On the other hand, the vitality, musicality and sensuousness we have come to expect from Parmenter productions is still fully present in the dancing, which has a more mellow pace than we have come to expect, and he has assembled some stellar performers to delight us with their artistry.
A rich score by Eden Mulholland provides the structure for the work and seems to cue the sequencing of events.
There is a wonderful array of sound ranging from plucked and bowed cellos, soughing violins, driving percussion, drum'n' bass, jazz standards, free jazz, horns, sampled sirens, a morepork, and crowd sounds, to interpolated excerpts - reggae from Fat Freddy's Drop (Ernie) and piano from Bach (Sonata in A Major).

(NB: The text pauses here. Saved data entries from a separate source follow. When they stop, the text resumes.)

Si 8.402 -0.043 -2.89
Si 0.043 2.732 -2.887
Si 5.578 2.787 -2.942
As 4.086 -1.465 -1.563
As 7.045 1.461 -1.564
As 9.892 -1.235 -1.426
As 1.24 1.232 -1.429
Cd 5.564 -0.001 -0.013

One Zn vacancy (As24Cd6Si12Zn5, charge -2), loosely relaxed in r2SCAN:
47
Lattice="2.7813 -8.344 -5.8671 -2.7813 8.344 -5.8671 11.1254 0 0" pbc="T T T"
Cd 5.559 0 -11.722
As 1.468 -1.476 -10.196
As 7.014 -1.477 -10.183
As 4.104 1.477 -10.183
As 9.653 1.472 -10.196
Si 5.545 -2.79 -8.801
Si 11.084 -2.758 -8.796
Si 2.752 0.03 -8.795
Si 8.368 -0.033 -8.794
Si 0.036 2.756 -8.796
Si 5.576 2.788 -8.801
As 6.922 -4.201 -7.417
As 12.444 -4.184 -7.408
As 4.215 -1.328 -7.429
As 9.96 -1.159 -7.413
As 1.161 1.156 -7.414
As 6.905 1.326 -7.428
As -1.322 4.183 -7.407
As 4.199 4.198 -7.416
Cd 8.45 -2.668 -5.956
Cd 2.67 2.666 -5.956
Zn 5.565 -5.518 -5.863
Zn 11.114 -5.532 -5.876
Zn 5.559 -0.001 -5.867
Zn 0.01 5.529 -5.875
Zn 5.553 5.52 -5.863
Cd 2.667 -2.647 -5.779
Cd 8.451 2.648 -5.779
As 4.207 -4.186 -4.335
As 9.788 -4.202 -4.31
As 6.915 -1.325 -4.313
As 1.155 -1.173 -4.305
As 9.964 1.17 -4.307
As 4.204 1.324 -4.313
As 1.333 4.2 -4.308
As 6.911 4.187 -4.335
Si 5.568 -2.777 -2.945
Si 11.17 -2.781 -2.921
Si 2.747 -0.032 -2.936
Si 8.372 0.032 -2.937
Si -0.052 2.778 -2.923
Si 5.553 2.774 -2.946
As 4.118 -1.461 -1.552
As 9.653 -1.485 -1.542
As 1.466 1.485 -1.541
As 7.002 1.459 -1.55
Cd 11.123 -0.001 -0.005

One Si vacancy (As24Cd6Si11Zn6, charge -4), relaxed in r2SCAN:
47
Lattice="2.7813 -8.344 -5.8671 -2.7813 8.344 -5.8671 11.1254 0 0" pbc="T T T"
Cd 11.007 0.075 -11.594
As 1.474 -1.458 -10.172
As 6.988 -1.524 -10.184
As 4.133 1.418 -10.161
As 9.644 1.522 -9.98
Si 8.322 -0.003 -8.893
Si 5.546 -2.847 -8.828
Si 11.145 -2.78 -8.784
Si 5.563 2.782 -8.798

Relaxed structures from a DFT study of Al on C's site at the double Shockley stacking fault (6,2) on (0001) in SiC (P63mc); 4H polytype

They can include metastable forms, forms that only their symmetry keeps from distorting, and reference structures, such as a clean host or a free molecule. Many lattices were held, and may come from another functional. Learned potentials proposed many of the starting structures, and made any amorphous part.

A periodic cell with the fault and a point defect at one site (1 Al, 143 C and 144 Si atoms, charge -1), relaxed in r2SCAN:
288
Lattice="9.2277 -5.3276 0 0 10.6552 0 -1.538 0.8879 30.1994" pbc="T T T"
Si 9.227 -5.328 0
Si 4.613 -2.664 -0.001
Si 7.688 -2.664 0
Si 3.075 0 0
Si 6.15 0 -0.001
Si 9.227 0 0
Si 1.537 2.664 0
Si 4.613 2.664 0
Si 7.689 2.664 -0.001
Si 3.075 5.328 0
Si 6.151 5.328 -0.001
Si 1.537 7.991 -0.001
C 4.613 -2.664 1.877
C 7.688 -2.663 1.88
C 3.075 -0.001 1.88
C 6.15 0.001 1.878
C 1.537 2.664 1.879
C 4.614 2.664 1.88
C 7.689 2.664 1.877
C -0.002 5.328 1.88
C 3.076 5.328 1.88
C 6.152 5.328 1.878
C 1.537 7.99 1.878
C -0.001 10.654 1.88
Si 7.689 -4.44 2.514
Si 6.148 -1.774 2.512
Si 1.537 0.887 2.513
Si 4.613 0.888 2.514
Si 7.686 0.889 2.512
Si -0.002 3.552 2.513
Si 3.075 3.552 2.513
Si 6.153 3.554 2.513
Si 1.537 6.216 2.514
Si 4.615 6.217 2.512
Si -0.001 8.877 2.512
Si 3.074 8.877 2.513
C 7.689 -4.439 4.399
C 6.146 -1.772 4.395
C 1.537 0.886 4.396
C 4.612 0.888 4.399
C 7.683 0.891 4.395
C -0.003 3.553 4.396
C 3.076 3.553 4.396
C 6.155 3.555 4.396
C 1.537 6.215 4.399
C 4.618 6.218 4.395
C -0.001 8.874 4.395
C 3.074 8.874 4.396
Si 4.613 -2.664 5.031
Si 7.683 -2.659 5.021
Si 3.073 -0.007 5.021
Si 6.148 0.001 5.032
Si 1.536 2.664 5.024
Si 4.618 2.668 5.021
Si 7.688 2.664 5.031
Si -0.008 5.331 5.021
Si 3.081 5.331 5.021
Si 6.152 5.329 5.032
Si 1.537 7.989 5.032
Si 0 10.648 5.021
C 4.612 -2.664 6.911
C 7.675 -2.657 6.891
C 3.075 -0.014 6.892
C 6.149 0.001 6.913
C 1.536 2.664 6.902
C 4.625 2.671 6.892
C 7.688 2.664 6.911
C -0.014 5.335 6.891
C 3.087 5.335 6.891
C 6.151 5.328 6.913
C 1.536 7.99 6.913
C -0.002 10.641 6.892
Si 1.536 -0.888 7.547
Si 7.689 -0.888 7.547
Si -0.029 1.76 7.505
Si 3.101 1.76 7.506
Si 4.612 4.439 7.547
Si 1.536 4.471 7.505
Si 4.613 -0.89 7.552
Si 6.152 1.776 7.552
Si 7.688 4.438 7.552
Si -0.003 7.105 7.552
Si 3.076 7.105 7.552
Si 6.149 7.104 7.552
C 1.537 -0.887 9.441
C 4.617 -0.893 9.441
C 7.69 -0.889 9.441
C -0.05 1.747 9.361
C 3.125 1.747 9.362
C 6.157 1.775 9.441
C 4.612 4.439 9.441
C 7.685 4.435 9.441
C 1.537 4.497 9.361
C -0.003 7.108 9.441
C 3.077 7.108 9.441
C 6.145 7.102 9.441
Si 1.537 2.664 9.8
Si 4.613 -2.664 10.081
Si 7.686 -2.665 10.073
Si 3.078 -0.002 10.073
Si 6.15 0 10.077
Si 4.616 2.662 10.073
Si 7.689 2.663 10.081
Si -0.001 5.33 10.073
Si 3.076 5.33 10.073
Si 6.152 5.328 10.077
Si 1.537 7.99 10.077
Si -0.003 10.653 10.073
C 4.614 -2.664 11.968
C 7.593 -2.665 11.962
C 3.124 -0.084 11.962
C 6.145 0.003 11.966
Al 1.538 2.663 11.981
C 4.71 2.663 11.963
C 7.689 2.663 11.968
C 6.158 5.331 11.966
C -0.048 5.41 11.962
C 3.124 5.411 11.962
C 1.537 7.983 11.966
C -0.049 10.571 11.963
Si 7.694 -4.437 12.592
Si 6.11 -1.767 12.594
Si 4.609 0.89 12.592
Si 7.661 0.918 12.594
Si 6.193 3.561 12.593
Si 1.538 6.209 12.591
Si 4.643 6.246 12.593
Si -0.013 8.837 12.594
Si 3.088 8.838 12.593
Si 1.537 0.61 12.703
Si -0.241 3.689 12.703
Si 3.316 3.69 12.703
C 7.697 -4.436 14.488
C 6.142 -1.768 14.496
C 4.608 0.891 14.488
C 7.677 0.892 14.496
C 6.163 3.56 14.496
C 1.538 6.207 14.488
C 4.628 6.22 14.496
C 0.003 8.865 14.496
C 3.074 8.864 14.496
C 1.539 0.828 14.585
C -0.051 3.58 14.586
C 3.127 3.58 14.585
Si 6.159 -3.544 15.116
Si 4.604 -0.888 15.115
Si 0.002 1.776 15.124
Si 3.075 1.775 15.124
Si 6.146 1.784 15.115
Si 1.538 4.437 15.124
Si 7.701 4.44 15.115
Si -0.004 7.093 15.115
Si 3.08 7.092 15.115
Si 7.661 -0.872 15.161
Si 4.644 4.456 15.16
Si 1.539 9.732 15.161
C 6.158 -3.549 17.012
C 4.609 -0.887 17.012
Mo 4.4 16.346 29.282
Mo 8.521 18.417 29.264
Si 4.056 0.945 30.445
Si 3.176 8.151 30.399
Si 0.97 1.952 30.5
Si 8.27 2.993 30.513
Si 5.154 4.039 30.471
Si 2.087 5.057 30.468
Si 9.376 6.103 30.506
Si 6.276 7.111 30.477
Si 10.459 9.212 30.472
Si 7.387 10.187 30.518
Si 4.244 11.208 30.51
Si 11.56 12.263 30.494
Si 8.459 13.291 30.493
Si 5.353 14.264 30.532
Si 12.602 15.346 30.467
Si 9.524 16.372 30.495
Si 6.443 17.402 30.542
Si 3.351 18.395 30.494
Si 10.641 19.414 30.476
Si 9.254 0.927 31.803
Si 6.166 1.959 31.798
Si 3.078 3.001 31.781
Si 10.357 4.021 31.793
Si 7.258 5.045 31.787
Si 4.164 6.09 31.774
Si 11.463 7.119 31.778
Si 8.36 8.137 31.808
Si 5.26 9.159 31.791
Si 2.183 10.192 31.782
Si 9.455 11.231 31.791
Si 6.358 12.247 31.82
Si 3.261 13.285 31.805
Si 10.539 14.31 31.786
Si 7.449 15.337 31.822
Si 4.342 16.353 31.806
Si 11.622 17.386 31.777
Si 8.537 18.431 31.806
Si 5.437 19.454 31.791
Mo 4.081 0.936 33.086
Mo 0.99 1.964 33.086
Mo 8.264 2.993 33.086
Mo 5.172 4.022 33.086
Mo 2.081 5.05 33.086
Mo 9.355 6.079 33.086
Mo 6.263 7.108 33.086
Mo 3.172 8.136 33.086
Mo 10.446 9.165 33.086
Mo 7.354 10.194 33.086
Mo 4.263 11.222 33.086
Mo 11.537 12.251 33.086
Mo 8.445 13.28 33.086
Mo 5.354 14.308 33.086
Mo 12.628 15.337 33.086
Mo 9.537 16.366 33.086
Mo 6.445 17.394 33.086
Mo 3.354 18.423 33.086
Mo 10.628 19.451 33.086
Si 9.264 0.936 34.352
Si 6.173 1.965 34.352
Si 3.081 2.994 34.352
Si 10.355 4.022 34.352
Si 7.264 5.051 34.352
Si 4.173 6.08 34.352
Si 11.446 7.108 34.352
Si 8.355 8.137 34.352
Si 5.263 9.166 34.352
Si 2.172 10.194 34.352
Si 9.446 11.223 34.352
Si 6.355 12.252 34.352
Si 3.263 13.28 34.352
Si 10.537 14.309 34.352
Si 7.446 15.338 34.352
Si 4.354 16.366 34.352
Si 11.628 17.395 34.352
Si 8.537 18.424 34.352
Si 5.445 19.452 34.352
Si 4.085 0.936 35.64
Si 0.993 1.965 35.64
Si 8.267 2.993 35.64
Si 5.176 4.022 35.64
Si 2.084 5.051 35.64
Si 9.358 6.079 35.64
Si 6.267 7.108 35.64
Si 3.175 8.137 35.64
Si 10.449 9.165 35.64
Si 7.358 10.194 35.64
Si 4.266 11.223 35.64
Si 11.54 12.251 35.64
Si 8.449 13.28 35.64
Si 5.357 14.309 35.64
Si 12.631 15.337 35.64
Si 9.54 16.366 35.64
Si 6.449 17.395 35.64
Si 3.357 18.423 35.64
Si 10.631 19.452 35.64
Mo 9.267 0.935 36.904
Mo 6.176 1.963 36.904
Mo 3.084 2.992 36.904
Mo 10.358 4.021 36.904
Mo 7.267 5.049 36.904
Mo 4.175 6.078 36.904
Mo 11.449 7.107 36.904
Mo 8.358 8.135 36.904
Mo 5.266 9.164 36.904
Mo 2.175 10.193 36.904
Mo 9.449 11.221 36.904
Mo 6.358 12.25 36.904
Mo 3.266 13.279 36.904
Mo 10.54 14.307 36.904
Mo 7.449 15.336 36.904
Mo 4.357 16.365 36.904
Mo 11.631 17.393 36.904
Mo 8.54 18.422 36.904
Mo 5.448 19.451 36.904
Si 4.087 0.935 38.111
Si 0.996 1.964 38.111
Si 8.269 2.993 38.111
Si 5.178 4.021 38.111
Si 2.087 5.05 38.111
Si 9.361 6.078 38.111
Si 6.269 7.107 38.111
Si 3.178 8.136 38.111
Si 10.452 9.164 38.111
Si 7.36 10.193 38.111
Si 4.269 11.222 38.111
Si 11.543 12.25 38.111
Si 8.451 13.279 38.111
Si 5.36 14.308 38.111
Si 12.634 15.336 38.111
Si 9.542 16.365 38.111
Si 6.451 17.394 38.111
Si 3.36 18.422 38.111
Si 10.633 19.451 38.111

John Verryt's mostly empty stage is lit beautifully by Nik Januriek as an arena for encounters, and Elizabeth Whiting's array of clothing - from sleek lycra to layered leisure gear to tidy shirts and pants for the men and "best" dresses for the women - provides continuing interest for the eyes.
The dancing is fluid, with a shifting combination of dancers - solos become duets or trios or quartets; men and women mix and match, or remain separated by gender groupings.
The sequencing is episodic, interleaving short, tightly choreographed and mostly unison sequences, movement-based rule games similar to those of American postmodern dance, longer passages of collaborative structured improvisation, sections where the dancers talk to each other inanely, and some wonderfully emblematic solos (Craig Bary, Sarah Foster, Christopher Tandy, Claire Lissaman) which are a joy to watch.
The pace is generally such that you can observe beautiful sculptural moments for longer than the blink of an eye, watch muscles and sinews working, faces responding to the action, and at times there's a "take time out to smell the flowers" feel. When faster bursts come, or tight ensemble work, they are too quickly gone, and there are duets between Foster and Bary you wish would be extended.
A beautiful, almost languorous sequence for the women (Foster, Lissaman, Victoria Colombus, Destiny Stein) lets us see what fine dancers they all are. A muscular series of interactions between the men (Bary, Justin Haiau, Adam Synott, Tandy) similarly lets us appreciate their skills.
One sequence brings dramatic tension and a sense of narrative which is at odds with the rest of the work - a slowly intensifying and aggressive encounter between Foster and three men turns from play to menace in a flash, leaving her trembling in the shadows. This nasty encounter soured the general aura of camaraderie, and was left unresolved.